DIANA K. BROWN v. MEGAN S. BROWN, INDIVIDUALLY AND AS CO-ADMINISTRATOR, C.T.A OF THE ESTATE OF BRUCE S. BROWN AND JOSHUA K. BROWN, CO-ADMINISTRATOR, C.T.A. OF THE ESTATE OF BRUCE S. BROWN
Record No. 0553-18-1
COURT OF APPEALS OF VIRGINIA
NOVEMBER 13, 2018
JUDGE WILLIAM G. PETTY
PUBLISHED. Present: Judges Petty, Chafin and Senior Judge Frank. Argued at Norfolk, Virginia.
FROM THE CIRCUIT COURT OF YORK COUNTY Richard H. Rizk, Judge
Richard G. Collins (Collins & Hyman, PLC, on briefs), for appellant.
Philip L. Hatchett (Daniel F. Basnight; Kaufman & Canoles, on brief), for appellees.
In this appeal, we consider the effect of the death of a party in a bifurcated divorce proceeding after the entry of a final decree of divorce but before the equitable distribution of the marital property.
I. BACKGROUND
Diana K. Brown (former wife) and Bruce S. Brown (former husband) were married in 1989. On March 8, 2017, the circuit court entered a final decree of divorce between them. In part, the circuit court decreed,
By agreement of the parties, and upon good cause shown, the [c]ourt reserves final determination of equitable distribution of property and debt in accordance with § 20-107.3 of the Code of Virginia, 1950, as amended, and an award of attorney‘s fees and costs. A hearing is scheduled for April 19, 2017, at 1:00 p.m. to present closing arguments regarding equitable distribution of assets
and debts and an award of attorney‘s fees and costs and to review the status of the sale of the marital residence located [in Seaford, Virginia].
Neither party appealed the decree of divorce. The parties appeared on April 19, 2017, and presented evidence and argument regarding equitable distribution of the parties’ assets. The court entered an order on May 1, 2017, nunc pro tunc to April 19, 2017, “upon consideration of the evidence presented and argument of counsel” “pending the final determination of equitable distribution of property and debt.” The order described the procedure for maintenance and sale of the marital residence, including the use of funds from husband‘s individual retirement account, which was “an account subject to equitable distribution,” to pay expenses on the marital residence.
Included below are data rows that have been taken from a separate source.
W 10.309 9.553 10.918
Au 5.498 4.306 11.05
W 8.191 3.799 11.163
Au 0.391 4.297 11.214
W 8.695 6.649 11.323
W 7.948 1.256 11.378
Au 2.916 3.229 11.445
W 0.024 1.579 11.645
W 2.283 8.565 11.589
W 5.272 1.575 11.724
W 7.479 8.771 12.245
W 4.52 7.329 12.535
Au 1.857 5.872 12.874
W 0.036 7.934 12.857
W 6.693 5.917 13.127
W 4.12 10.045 13.204
W 1.527 0.069 13.321
W 9.137 4.99 13.299
W 6.629 3.155 13.433
Au 4.259 4.715 13.527
W 9.403 10.259 13.502
W 9.186 2.373 13.682
W 1.387 3.093 13.704
W 6.655 0.573 13.757
W 3.797 2.006 14.017
W 8.262 7.612 14.345
W 2.682 7.79 14.588
W 5.758 8.558 14.595
Au 0.06 6.3 15.259
W 2.407 4.804 15.509
W 0.332 8.969 15.486
Au 0.3 1.183 15.602
Au 7.413 5.089 15.695
W 2.737 10.147 15.714
W 4.673 6.287 15.761
W 5.144 0.795 15.941
Au 10.144 3.772 15.947
Au 7.564 2.237 15.957
W 5.104 3.487 15.966
Au 8.172 9.953 15.966
W 2.695 2.53 16.6
W 1.937 7.325 16.974
Au 6.983 7.667 16.989
W 4.243 8.485 17.084
Au 9.758 8.042 17.839
Au 0.936 10.233 17.938
Au 9.411 1.876 17.954
W 6.918 3.499 18.243
W 3.122 4.991 18.24
Au 0.424 5.262 18.216
W 5.601 5.63 18.227
Au 6.296 10.002 18.217
Au 3.605 0.452 18.465
Au 8.339 5.831 18.536
W 4.496 2.968 18.674
Au 1.421 2.561 18.916
Au 2.798 8.372 19.362
O 7.889 0.286 20.084
O 7.561 3.062 20.122
O 5.414 6.596 20.084
O 2.83 5.29 20.268
Zr 6.299 1.398 20.398
O 4.633 2.806 20.756
O 1.115 7.502 20.946
Zr 4.735 4.911 20.996
O 0.135 3.339 21.117
Zr 0.932 5.537 21.117
O 7.472 8.302 21.079
Zr 5.331 8.472 21.097
O 0.188 10.377 21.191
O 5.198 10.476 21.442
O 9.342 5.555 21.532
Zr 8.747 9.935 21.641
Zr 8.663 3.6 21.691
O 2.565 0.328 22.079
O 6.72 5.023 22.084
O 3.539 8.158 22.146
Zr 1.497 9.072 22.159
Zr 0.788 1.67 22.29
O 9.043 1.578 22.412
Zr 7.912 6.769 22.372
O 2.516 2.764 22.572
Zr 4.138 1.468 22.673
O 6.282 2.18 22.674
O 9.59 8.259 22.711
O 4.274 5.177 23.045
O 1.709 5.499 22.987
O 5.967 7.726 23.032
O 7.502 10.1 23.275
O 8.146 3.689 23.745
O 0.613 0.2 23.793
O 0.386 3.243 23.847
Zr 3.417 6.939 23.856
O 1.583 7.997 23.934
Zr 5.975 4.127 23.954
Zr 7.75 1.492 24.137
O 8.759 6.22 24.164
O 4.754 0.364 24.302
Zr 2.312 3.975 24.28
O 4.203 2.959 24.368
Zr 6.008 9.193 24.544
Zr 10.167 7.651 24.597
Zr 9.65 4.247 25.152
O 4.312 8.146 25.234
O 6.138 5.438 25.341
O 6.464 2.657 25.459
O 2.829 5.748 25.459
O 9.034 2.187 25.637
O 7.085 0.14 25.68
Zr 0.918 0.131 25.766
O 0.142 6.087 25.773
O 9.726 9.191 25.807
O 2.51 1.412 25.921
O 7.06 8.019 25.897
Zr 4.646 1.627 26.077
O 1.181 3.797 26.176
O 1.864 9.1 26.487

A periodic stack of oxide and electrode (Au37O84W37Zr42), relaxed in r2SCAN:
200
Lattice="10.5 0 0 0 10.5 0 0 0 27" pbc="T T T"
O 4.657 2.343 0.008
Zr 9.025 8.839 0.255
Zr 7.046 5.518 0.397
O 2.722 0.302 0.456
Zr 9.992 3.934 0.519
Zr 3.884 7.223 0.478
O 5.083 8.935 0.583
O 8.671 2.202 0.705
O 1.233 2.624 0.706
Zr 6.603 2.131 1.087
O 7.547 7.615 1.135
O 2.152 8.093 1.077
O 0.157 10.316 1.146
O 0.868 5.088 1.316
O 5.3 6.083 1.37
O 3.283 3.957 1.637
O 10.084 7.682 1.59
O 8.054 10.106 1.723
O 6.386 3.979 1.794
O 8.603 5.186 1.813
O 5.402 0.717 1.934
Zr 2.078 9.816 2.199
Zr 6.243 9.286 2.288
Zr 9.519 1.072 2.476
Zr 1.273 6.668 2.459
O 9.996 3.124 2.656
Zr 1.695 3.162 2.819
O 3.486 6.832 2.786
Zr 4.434 4.892 2.973
Zr 8.617 7.132 2.975
O 1.275 1.038 3.139
O 7.59 1.912 3.126
O 4.01 9.511 3.258
Zr 7.924 3.955 3.375
O 6.642 7.794 3.59
O 3.737 2.697 3.688
O 2.054 4.994 3.652
O 1.522 8.594 3.753
O 10.426 6.488 3.947
Zr 4.507 0.938 4.23
O 5.985 4.239 4.152
O 8.995 8.658 4.26
O 6.506 10.307 4.332
O 8.103 5.689 4.391
O 9.574 0.91 4.501
Zr 3.575 7.763 4.687
O 1.205 3.017 4.955
O 4.052 5.574 5.067
O 2.944 0.445 5.326
Zr 7.708 1.291 5.315
Zr 1.035 1.015 5.398
O 8.252 3.32 5.386
Zr 0.046 7.898 5.499
Zr 7.122 8.577 5.508
O 5.682 1.958 5.622
Zr 1.928 4.844 5.706
O 1.984 7.039 5.763
O 5.14 8.278 5.785
Zr 5.22 4.011 5.986
O 0.283 9.744 6.312
Zr 8.551 5.214 6.351
O 8.662 7.312 6.351
O 8.005 10.198 6.581
O 3.308 3.613 6.654
O 0.129 5.202 6.699
O 6.528 5.23 6.895
W 9.598 10.014 8.033
Au 0.58 1.866 8.105
Au 5.836 1.961 8.182
Au 8.589 3.07 8.4
W 2.829 3.508 8.581
W 0.599 4.672 8.79
W 6.164 4.67 8.938
Au 3.569 6.125 8.945
Au 0.641 7.506 8.908
Au 3.054 8.843 8.951
Au 8.652 5.934 9.189
Au 6.864 10.325 9.525
Au 3.534 1 9.555
Au 6.247 7.44 9.676
W 8.887 8.576 9.946
W 0.883 10.296 10.059
W 9.228 1.066 10.343
W 6.857 2.716 10.562
W 4.356 3.829 10.578
W 1.503 2.452 10.735
W 9.627 3.751 10.935
W 1.87 5.098 11.036
Au 4.774 9.322 11.035
W 7.023 5.147 11.321
W 10.109 6.355 11.557
Au 2.178 7.904 11.611
Au 4.378 6.187 11.95
W 10.103 9.184 12.115
Au 2.585 0.213 12.307
Au 5.168 1.358 12.277
Au 7.646 7.701 12.355
W 7.839 10.488 12.364
W 0.092 1.375 12.694
W 8.171 2.646 12.918
Au 3.151 3.258 12.95
W 0.532 3.973 13.237
W 5.84 4.048 13.351
W 8.581 5.276 13.627
W 0.779 6.675 13.749
Au 5.698 9.252 13.657
W 6.201 6.428 14.263
Au 3.461 7.548 14.264
Au 1.24 9.438 14.39
W 9.097 7.93 14.624
W 9.089 0.13 14.653
W 6.55 1.355 14.668
Au 1.746 1.839 14.945
Au 2.505 5.015 15.117
W 9.497 2.77 15.182
Au 3.894 10.469 15.397
Au 4.366 2.961 15.484
W 7.108 3.804 15.637
W 10.071 5.272 15.716
W 7.127 9.617 16.138
W 7.735 6.446 16.289
Au 0.709 7.564 16.541
Au 5.047 7.676 16.491
Au 0.506 0.022 16.846
W 8.43 1.187 17.143
W 5.733 1.29 17.213
Au 1.219 3.447 17.208
W 8.967 8.784 17.702
Au 8.998 3.815 17.833
Au 5.716 5.311 17.802
Au 2.741 8.673 17.801
Au 2.673 5.906 17.88
Au 2.882 0.892 18.029
Au 3.795 3.448 18.273
W 5.234 9.643 18.469
Au 9.4 6.309 18.746
W 6.863 7.789 18.655
Au 10.418 1.705 19.03
Au 6.586 2.957 18.964
W 7.51 0.061 19.172
O 9.235 9.485 19.84
O 4.289 9.334 20.27
O 1.317 7.69 20.503
O 6.533 7.432 20.616
O 7.156 4.432 20.714
Zr 3.347 0.828 20.848
Zr 2.295 4.537 20.846
O 0.346 4.654 20.8
O 2.757 2.65 21.016
O 3.779 6.08 21.006
Zr 9.984 7.984 21.001
O 7.538 0.442 21.182
Zr 3.07 7.96 21.306
Zr 6.08 9.436 21.501
Zr 5.8 5.689 21.624
Zr 9.628 0.9 21.712
O 8.639 2.693 21.716
Zr 9.009 4.738 21.684
O 5.111 0.904 21.772
Zr 6.591 2.452 21.84
O 2.482 10.01 22.087
O 5.22 3.855 22.337
O 9.974 9.444 22.431
O 9.607 6.686 22.544
O 0.632 1.785 22.614
O 4.643 8.595 22.743
O 2.254 4.587 22.89
O 7.348 5.423 23.066
O 7.192 8.717 23.11
O 2.278 7.502 23.228
O 9.744 4.236 23.532
O 4.982 6.207 23.535
O 8.642 0.79 23.662
O 6.875 2.613 23.872
Zr 1.002 3.236 23.877
Zr 2.883 9.32 24.031
Zr 8.873 9.352 24.2
Zr 6.038 4.443 24.419
Zr 3.067 5.905 24.447
Zr 9.903 6.023 24.612
Zr 5.819 8.053 24.591
O 4.112 4.131 24.921
O 4.623 10.054 24.897
O 1.411 10.086 25.025
O 1.121 5.183 25.097
O 2.151 2.255 25.284
Zr 8.145 1.87 25.366
O 3.763 7.752 25.364
O 9.875 7.942 25.379
O 10.12 2.624 25.615
O 7.417 8.778 25.637
O 6.21 6.283 25.709
O 9.349 0.053 25.959
O 7 3.698 26.218
O 9.02 5.354 26.277
Zr 0.829 0.915 26.38
O 6.675 0.91 26.402
O 3.114 5.629 26.568
Zr 4.637 0.307 26.74
Zr 3.097 3.518 26.674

Further, the order required that any withdrawal in excess of $2,000 from the individual retirement account had to be approved by former wife and accompanied by a distribution to her of “the exact sum of money as the excess withdrawal.” Additionally, the order set closing arguments regarding equitable distribution for August 2, 2017.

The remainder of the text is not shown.